» **What to do**:
Use the text on metallic wood to answer these questions.
1. How wide are the struts, in nanometres?
2. Roughly what percentage of the resulting material is empty space?
3. What is the next big challenge for the researchers?

» **Provided text**:
↓
Metallic wood foil on a plastic backing. Image: University of Pennsylvania
Pushing the theoretical maximum
“The reason we call it metallic wood is not just its density, which is about that of wood, but its cellular nature,” said James Pikul of the University of Pennsylvania.
“We have areas that are thick and dense with strong metal struts, and areas that are porous with air gaps. We’re just operating at the length scales where the strength of struts approaches the theoretical maximum.”
These struts are only 10 nanometres in width – equivalent to 100 nickel atoms across – and are substantially larger than any that have come before it.
“We’ve known that going smaller gets you stronger for some time, but people haven’t been able to make these structures with strong materials that are big enough that you’d be able to do something useful,” Pikul said. “Most examples made from strong materials have been about the size of a small flea, but with our approach we can make metallic wood samples that are 400 times larger.”
Because roughly 70pc of the resulting material is empty space, this nickel-based metallic wood’s density is extremely low in relation to its strength. With a density on par with water’s, a brick of the material would float.
The next big challenge for the researchers is to find a way to produce it on a commercial scale as the infrastructure to make it is currently limited. Once they master this, they can build it much larger to subject it to tests, such as seeing whether it would dent like metal or shatter like glass.
↑
» **Recorded information**:
↓
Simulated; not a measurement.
{"formula": "YTiO3", "space_group": "Pnma", "property": "relaxed structure and ground state", "method": {"name": "PBE+D3", "program": "dft", "in_general": "The crystal is relaxed with density functional theory in a plane-wave PAW code, using PBE+D3, with spin. That is PBE, a GGA functional, with the D3(BJ) correction for dispersion forces. DFT starts from a learned potential's guess (PET-MAD or PET-OMat) where that lies near the starting structure, and from the starting structure too where the guess goes far. A few collinear magnetic orders are tried wherever a moment survives, and the relaxation keeps the starting symmetry unless such an order lowers it. All this is at 0 K, for perfectly ordered crystals, without zero-point energy, spin–orbit coupling or a Hubbard U.", "caveats": ["The ground state's runs didn't search the filling of the open d or f shell, so a state of lower energy, perhaps with a gap, may have been missed."]}, "structure": {"cell": {"a": 5.678, "b": 7.612, "c": 5.289}, "sites": [["Y", "4c", 0.0728, 0.25, 0.4773], ["Ti", "4a", 0, 0, 0], ["O", "4c", 0.4546, 0.25, 0.6219], ["O", "8d", 0.197, 0.5576, 0.689]], "relaxed_in": "PBE+D3", "starting_structure": "a measured one from the Crystallography Open Database", "before_relaxation": {"space_group": "Pnma", "cell": {"a": 5.689, "b": 7.609, "c": 5.335}, "sites": [["Y", "4c", 0.0734, 0.25, 0.4789], ["Ti", "4a", 0, 0, 0], ["O", "4c", 0.4575, 0.25, 0.6209], ["O", "8d", 0.1906, 0.5582, 0.6903]]}}, "values": {"volume_Å3_per_atom": 11.43, "density_g_per_cm3": 5.37, "formation_energy_eV_per_atom": -3.284, "band_gap_eV": 0.0, "magnetic_order": "ferromagnetic", "net_spin_moment_μB_per_formula_unit": 1.0, "largest_atomic_spin_moment_μB": 0.62}, "measured": ["Measured at 293 K: a = 5.689 Å, b = 7.609 Å and c = 5.335 Å (Hester et al., Acta Crystallographica B, 1997; COD 2101923). The relaxed volume is 1.0% smaller. In the measured cell, the relaxed fractional coordinates put every atom within 0.04 Å of its measured place."], "notes_on_the_results": {"notes": ["Relaxed YTiO₃: space group Pnma, 20 atoms in the primitive cell, 11.43 Å³ per atom, 5.37 g/cm³", "Neighbours: Y has 8 O at 2.22 to 2.69 Å [1 more O at 3.24 Å]. Ti has 6 O (2 at 2.03 and 4 at 2.04 Å) [TiO₆ octahedron, angles 86 to 94°]. O1 has 2 Ti at 2.03 Å and 2 Y at 2.22 and 2.30 Å. O2 has 2 Ti at 2.04 Å (144° apart) and 3 Y (1 at 2.29, 1 at 2.49 and 1 at 2.69 Å). The shortest Y–Ti distance is 3.09 Å, Y–Y 3.72 Å and Ti–Ti 3.81 Å.", "Formation energy: −3.284 eV per atom, from hcp Y (space group P6_3/mmc), ω-Ti (space group P6/mmm; PBE+D3 puts this form 15 meV per atom lower than hcp Ti) and O₂ molecules.", "Magnetism: ferromagnetic, with a net moment of 1.00 μB per formula unit (μ₀M = 0.204 T). The pairs that O bridges at over 140° are Ti–O–Ti at 3.88 Å (144°). The moments within atomic spheres, whose radii are about 0.4 of each atom's shortest bond and so grow with it, are Ti 0.62 μB.", "This is the lowest state found from 18 collinear starts. On the structure relaxed from parallel spins, rougher runs with fewer k-points give the states these energies in meV per Ti, by the share of Ti–Ti pairs that are opposed: parallel, 0; half at 3.81 Å, none at 3.88 Å and none at 5.29 Å, +5.9; none at 3.81 Å, 1/4 at 3.88 Å and half at 5.29 Å, +14.3; all at 3.81 Å, none at 3.88 Å and none at 5.29 Å, +15.4; none at 3.81 Å, all at 3.88 Å and none at 5.29 Å (0.3 μB on Ti), +65. With each relaxed and with the full k-points, the best other state of short period lies 12.6 meV per Ti higher. An order that turns over less often, as with two layers up and two down, or unevenly, as with one spin in four, lies closer to parallel spins, at +4.8 meV per Ti with the full k-points, but isn't counted as the best other state. The list leaves out further states, from +28 up.", "Band gap (PBE+D3): none, as the valence and conduction bands overlap, by at least 0.35 eV. The density of states at the Fermi level, averaged over about 0.1 eV, is 0.27 per eV per atom. Its spin polarisation is 100%, in favour of the majority spin. It is a half-metal: the minority spin has a gap of 3.93 eV, with the Fermi level 3.80 eV above the gap's lower edge."]}, "run_times": {"this_calculation": ["PBE+D3 single point, 10 runs (20 atoms): from 5 s (90 k-points, light settings) to 24 s (90 k-points, spin-polarised, light settings) on 4 vCPUs (AMD EPYC), summing to 2.5 min.", "PBE+D3 single point, 17 runs (spin-polarised): from 9 s (40 atoms, 48 k-points, light settings) to 87 s (40 atoms, 200 k-points) on 16 vCPUs, summing to 8.8 min.", "PBE+D3 relaxation, 4 runs (spin-polarised): from 44 s (20 atoms, 180 k-points, 7 steps) to 8.6 min (40 atoms, 96 k-points, 9 steps) on 16 vCPUs, summing to 13 min.", "PBE+D3 single point with band energies, 3 runs (20 atoms, 400 k-points, spin-polarised): from 29 s (bands at 180 k-points) to 37 s (bands at 10 k-points) on 16 vCPUs, summing to 1.7 min.", "s-dftd3, D3 dispersion energies at several volumes (20 atoms): 2 s on 4 vCPUs (AMD EPYC).", "Together these used 6.5 vCPU-hours."]}}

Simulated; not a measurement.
{"material": "amorphous Al₆₅P₂₄B₁₁ oxide", "nominal_atomic_percent": {"Al": 23.72, "B": 4.01, "O": 63.5, "P": 8.76}, "how_its_cells_were_made": "The learned potential PET-MAD-S 1.6 cooled 6 melts of about 100 atoms (starting temperature 3900 to 4400 K) at 110 to 120 K/ps, with its pressure corrected to DFT's, to 45% of their starting temperature, and then to 300 K in a few ps. VASP, in r²SCAN+rVV10 without spin, then relaxed each glass's atoms and volume at 0 K. Springs kept the hot anions from pairing. So fast a quench leaves more disorder than a real glass has, and the composition may really crystallise or unmix.", "cell": "Number 6 of 6. One cell's values scatter about the glass's.", "atoms_in_the_cell": {"Al": 24, "B": 4, "O": 62, "P": 8}, "structure": {"method": "A learned potential's quench, last relaxed in r²SCAN+rVV10 by our DFT code.", "cubic_cell_side_angstrom": 10.51, "positions_angstrom": {"Al": [[3.8, 4.7, 5.98], [8.14, 7.17, 4.44], [0.34, 8.92, 0.03], [6.96, 4.51, 5.35], [4.62, 10.4, 7.26], [1.72, 9.34, 7.74], [1.64, 3.73, 2.43], [7.82, 6.51, 8.99], [0.79, 1.07, 3.88], [0.67, 8.24, 4.88], [8.48, 10.35, 9.02], [0.29, 6.48, 7.51], [6.79, 5.41, 2.33], [7.11, 8.31, 1.42], [0.49, 5.75, 0.07], [6.03, 2.34, 6.56], [0.03, 2.45, 0.69], [6.0, 7.47, 6.45], [8.68, 1.8, 4.73], [3.09, 5.73, 9.0], [2.69, 7.87, 0.37], [2.85, 9.82, 4.83], [5.47, 7.75, 9.08], [0.82, 3.37, 5.99]], "B": [[3.19, 2.01, 5.62], [3.47, 7.04, 4.92], [6.61, 2.9, 3.13], [5.22, 1.77, 1.38]], "O": [[6.89, 7.67, 10.26], [0.16, 9.75, 1.58], [6.95, 0.4, 9.71], [6.27, 0.41, 6.47], [1.81, 9.02, 9.49], [5.4, 3.95, 5.99], [7.34, 4.84, 9.55], [0.89, 1.73, 9.82], [5.3, 8.83, 7.72], [5.5, 8.88, 1.78], [9.3, 3.36, 10.21], [8.51, 0.26, 5.54], [7.61, 2.08, 3.38], [3.85, 7.27, 9.63], [5.49, 2.48, 2.47], [5.33, 5.41, 1.43], [3.32, 4.12, 2.26], [0.96, 7.99, 6.83], [7.88, 4.35, 1.47], [9.18, 6.52, 7.96], [8.15, 9.63, 1.89], [3.09, 9.8, 6.64], [4.6, 0.67, 8.89], [9.09, 5.41, 4.25], [6.57, 4.23, 3.62], [6.97, 8.73, 5.46], [9.24, 5.87, 0.07], [7.05, 6.24, 5.49], [0.39, 5.21, 6.03], [0.78, 4.26, 1.0], [0.95, 7.35, 0.61], [4.17, 9.98, 3.61], [6.28, 2.42, 8.31], [9.25, 1.2, 0.97], [0.72, 6.69, 3.86], [3.2, 5.72, 4.72], [3.51, 4.69, 10.36], [6.35, 6.66, 8.0], [8.0, 9.45, 7.58], [9.36, 9.14, 9.8], [10.42, 2.18, 5.05], [4.3, 1.61, 6.32], [1.0, 0.44, 7.66], [2.56, 8.05, 4.66], [9.32, 1.26, 8.45], [1.05, 2.07, 2.32], [4.65, 7.43, 5.42], [2.63, 3.28, 5.85], [1.27, 5.84, 8.94], [0.53, 2.9, 7.65], [3.06, 9.19, 1.48], [1.1, 9.91, 4.44], [0.82, 4.23, 3.92], [5.6, 2.25, 0.14], [2.56, 1.24, 4.7], [7.65, 2.91, 5.83], [3.57, 5.44, 7.46], [3.12, 6.51, 1.54], [9.61, 0.59, 3.34], [4.5, 0.61, 1.39], [7.4, 7.03, 2.71], [9.46, 8.12, 4.89]], "P": [[9.39, 0.02, 1.93], [7.5, 9.94, 6.25], [0.3, 1.58, 8.4], [5.86, 1.41, 9.35], [3.83, 5.2, 1.28], [4.31, 9.75, 2.13], [0.09, 5.48, 4.44], [8.41, 4.52, 0.05]]}}, "density": {"method": "The volume that VASP's r²SCAN+rVV10 gave after the learned potential's quench.", "known_error": "It was 4% from the measured density (root mean square) in 45 oxide glasses and dense films.", "g_per_cm3": 2.76}, "thermal_conductivity": {"method": "Calculated by the harmonic theory of Allen and Feldman, in r²SCAN+rVV10 without spin, by our plane-wave PAW DFT code. That relaxed the cell's atoms again at its volume, to 0.003 eV/Å, and found its force constants by perturbation theory, at 500 eV and Γ. They were interpolated to 4×4×4 wavevectors, with the long-ranged forces of the Born charges. A mode's diffusivity sums its couplings to the others by the heat flux, and we gave that sum's delta function a Gaussian's standard deviation of 1.6 meV, which is four spacings of the lower half of the modes. The modes have Bose–Einstein statistics, and the structure is frozen at every temperature. Anharmonicity, the long free paths of sound waves, any electrons' heat and a film's interfaces are left out.", "known_error": "It usually reads low, and it failed its check on films. For about 55 bulk oxide glasses at room temperature, it gave a median 0.8 of the measured value, and 0.65 to 1.1 for eight in ten. About a quarter of those were measured as diffusivities, which we multiplied by our own heat capacities. For 19 oxide and nitride films the median was 0.8 too, but that range was 0.5 to 1.6, and it predicted the changes between one laboratory's films no better than assuming none. In–Zn and In–Ga–Zn oxides read 0.45 to 0.75, and no oxide of Hf or Zr could be checked. Other temperatures are nearly unchecked, and the cold values can be much lower still, as Si₃N₄'s was at 100 K.", "at_300_k_w_per_m_k": 1.01, "along_x_y_and_z_at_300_k_w_per_m_k": [1.01, 1.07, 0.942], "by_temperature_w_per_m_k": {"100 K": 0.452, "150 K": 0.659, "200 K": 0.811, "250 K": 0.923, "300 K": 1.01, "400 K": 1.11, "500 K": 1.18, "600 K": 1.22}}, "dielectric_response": {"method": "Perturbation theory in r²SCAN+rVV10 by our DFT code, on a shifted 2×2×2 mesh, with the ions' part from the harmonic modes at Γ. One soft mode can dominate that part in a cell.", "known_error": "These weren't themselves checked against measurements. In 356 oxide cells both constants were a median 2% above those of a method in VASP, whose static constant erred by about 25% against measured oxides. That one was 1.6 to 1.8 times too high for five of nine films with much La or Zr, and only 0.4 to 0.6 of the four highest measured constants, those of Nb₂O₅, SrTa₂O₆, LaLuO₃ and a bismuth borate.", "electronic_dielectric_constant": 2.52, "static_dielectric_constant": 6.38, "mean_born_charges_e": {"Al": 2.78, "B": 2.24, "O": -1.67, "P": 3.49}}, "run_times": ["r²SCAN+rVV10 relaxation, perturbation theory with a field and Allen–Feldman sums in our DFT code (98 atoms): 332 s on 16 vCPUs (AMD EPYC)."]}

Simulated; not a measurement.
{"formula": "GaVO4", "space_group": "C2/m", "property": "point defect", "of": {"defect": "interstitial Ga"}, "method": {"name": "r²SCAN supercell at one k-point, searched from several starting structures in PBEsol, corrected for its size, and set against HSE06's band edges", "program": "VASP 6.6.1, with our DFT code for the band edges and the permittivity, and pydefect 0.10.1 for the correction"}, "notes": ["Charges from +3 to −1 were calculated, in a supercell of 96 atoms whose images lie 9.8 Å apart. There, at one mean-value k-point, away from Γ, VASP relaxed eight defect structures with PBEsol, and then, with r²SCAN, the best at each charge that the defect held. A relaxation stops, often at its first step in the second functional, once it is predicted to gain under 4 meV more in the first or 8 meV in the second, and that gain is counted. One that runs out of steps may have up to 50 meV left. The size correction (after Kumagai and Oba) uses a static permittivity of 16 to 75 by axis.", "The remaining notes are on the crystal's structure and ground state.", "In our tests on thirteen oxides of pentavalent V, the gap in r²SCAN was from 13% narrower than the measured one to 30% wider, and more often wider."], "caution": "Some of these results are doubtful; see the notes after them.", "values": {"host_band_gap_eV": 3.71, "stable_charges": [3, 2, 1, 0], "transition_levels": [{"charges": "+3/+2", "above_valence_band_eV": 2.12, "below_conduction_band_eV": 1.59}, {"charges": "+2/+1", "above_valence_band_eV": 3.27, "below_conduction_band_eV": 0.44}, {"charges": "+1/0", "above_valence_band_eV": 3.4, "below_conduction_band_eV": 0.31}], "formation_energy_with_fermi_level_at_valence_band_top_eV": {"+3": -4.14, "+2": -2.03, "+1": 1.24, "0": 4.64}, "formation_energy_with_fermi_level_in_mid_gap_eV": 1.42, "growth_for_these_energies": {"favours_the_defect": "most", "chemical_potentials_from_elements_at_0_K_eV": {"Ga": -3.07}, "in_equilibrium_with": ["the phases into which the crystal would decompose, in its place", "solid Ga₂O₃ from the Materials Project", "solid GaV₃O₉ from Alexandria", "solid V₆O₁₃ from the Materials Project"]}, "opposite_growth": {"chemical_potentials_from_elements_at_0_K_eV": {"Ga": -3.57}, "in_equilibrium_with": ["the phases into which the crystal would decompose, in its place", "O₂ gas at 1000 K and 1 bar", "solid Ga₂O₃ from the Materials Project"], "adds_to_formation_energy_eV": 0.5}, "unpaired_electrons": {"+3": 0, "+2": 1, "+1": 0, "0": 1}, "capture_of_a_carrier": {"charge_before": 2, "captures": "hole", "zero_phonon_line_eV": 2.12, "relaxation_energy_eV": 0.76, "mean_phonon_energy_meV": 80, "huang_rhys_factor": 9.4, "classical_barrier_to_nonradiative_capture_eV": 0.61, "emission_peak_if_radiative_eV": 1.36, "emission_width_at_300_K_eV": 0.61}}, "structure": {"cell": {"a": 12.028, "b": 3.615, "c": 6.548, "beta": 107.58}, "sites": [["Ga", "4i", 0.1991, 0, 0.3076], ["V", "4i", 0.0996, 0, 0.7348], ["O", "4i", 0.0488, 0, 0.3491], ["O", "4i", 0.1366, 0, 0.9978], ["O", "4i", 0.2557, 0, 0.6515], ["O", "4i", 0.3712, 0, 0.3046]], "relaxed_in": "r²SCAN", "starting_structure": "a calculated one from the Alexandria database"}, "ground_state": {"method": "r²SCAN", "program": "our DFT code", "energy_above_hull_meV_per_atom": 24, "magnetic_order": "none"}, "notes_on_the_results": {"notes": ["Aligned by the mean electrostatic potential, HSE06's valence-band top lies 0.69 eV below r²SCAN's, and its conduction-band bottom 0.50 eV above r²SCAN's, whose gap is 2.53 eV with the supercell's settings. Unless it is said below, a deep level stays put while those edges move, so its depth changes by that edge's shift.", "At a charge of 0 the electron has a wide orbital made of the band's own states, so that electron's energy is counted from the conduction-band bottom, and moves with it from r²SCAN to HSE06.", "At a charge of +3, it has 6 O at 2.01 to 2.31 Å. At a charge of +2, with one unpaired electron and 79% of the atoms' spin on one V, it has 5 O at 1.92 to 2.07 Å. At a charge of +1, it has 10 O at 2.39 to 2.90 Å. At a charge of 0, with one unpaired electron and 81% of the atoms' spin on eight V, it has 9 O at 2.39 to 2.89 Å.", "These energies put the crystal 9 meV per atom above its competing phases of other formulas, which is within the functional's error, so it is taken as level with them, which narrows the chemical potentials' range or fixes them. From its element at 0 K, whatever else that would form, it costs 3.07 eV less.", "At a charge of +2 the defect can capture a hole from the valence-band top, which frees 2.12 eV. The atoms then move, by 2.9 amu^½ Å in mass-weighted distance, and give 0.76 eV to phonons, so the emission peaks at 1.36 eV. Of that relaxation, 0.30 eV is the correction for the cell's size, mostly for the ions' polarisation beyond it. The motion and its forces are only those within the cell. By the forces that set off that motion, the phonons' mean energy is 80 meV, and so the Huang–Rhys factor is 9.4. That makes the band 0.58 eV wide at half its height in the cold, and 0.61 eV at 300 K. The two states' parabolas cross 0.61 eV up, which is the classical barrier to capture without light. Any error in HSE06's gap passes into these energies. Stiff modes rule the phonons' mean energy, so the Huang–Rhys factor is a lower bound. The hole is taken from its band's edge, though by this method it first traps itself in this crystal, by 0.49 eV, which would lower the zero-phonon line by as much. In our tests in GaN, this method's emission peaks were 0.15 to 0.9 eV too low.", "O₂ is taken as no richer than at 1000 K and 1 bar, and all else is at 0 K. With the Fermi level less than 1.38 eV above the valence-band top its energy is below zero, so it would form until it had pushed the Fermi level back.", "The charge +1 is stable by only 0.07 eV, which is within this method's error, so it may not be stable at all. Each charge's spin was chosen at a k-point that splits degenerate levels, and in PBEsol unless another came close there, so a higher one may be the true one. Only its likeliest places were calculated, so a lower one may have been missed. Only the nearest neighbours are listed, so longer bonds may be left out. In such a compound of V, HSE06's gap may be too wide as well as too narrow, and the levels' depths err with it. The edges' error also passes into the formation energies of charged states, and of those with a shallow or localised carrier.", "The remaining notes are on the crystal's structure and ground state.", "The crystal lies 24 meV per atom above another structure of this formula, one built by analogy with a form of InVO₄, in space group Cmcm."], "on_the_method": {"known_error": "This sort of defect wasn't checked systematically, but donors' levels deeper than 0.1 eV were 0.4 eV from measured ones on average, and anion vacancies' 0.6 eV; formation energies were 0.5 eV off for Schottky and Frenkel pairs, nearly all in halides, and a like calculation of neutral oxygen vacancies was 0.8 eV off."}}, "run_times": {"this_property": ["Our DFT code, r²SCAN single point (12 atoms, 80 k-points): 9 s on 4 vCPUs (Intel Xeon).", "Our DFT code, HSE06 single point with band energies (12 atoms, 80 k-points, bands at 7 k-points): 1.8 min on 16 vCPUs (Intel Xeon).", "Our DFT code, r²SCAN single point with band energies (12 atoms, 196 k-points, bands at 4 k-points): 8 s on 4 vCPUs (Intel Xeon).", "Our DFT code, r²SCAN DFPT Γ-point phonons, permittivity and Born charges with their ground state (12 atoms, 108 k-points, further k-points of its own for the field's response): 27 s on 16 vCPUs (AMD EPYC).", "pydefect, finite-size charge corrections, 12 runs: 2 to 5 s each on 4 vCPUs (AMD EPYC), summing to 41 s.", "Its runs, timed or not, include those on the perfect crystal, and any on an element, but not those behind its hull of competing phases."]}}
↑
» **Answer to this exercise**:
1. 10 nanometres
2. Roughly 70 percent
3. Finding a way to produce the material on a commercial scale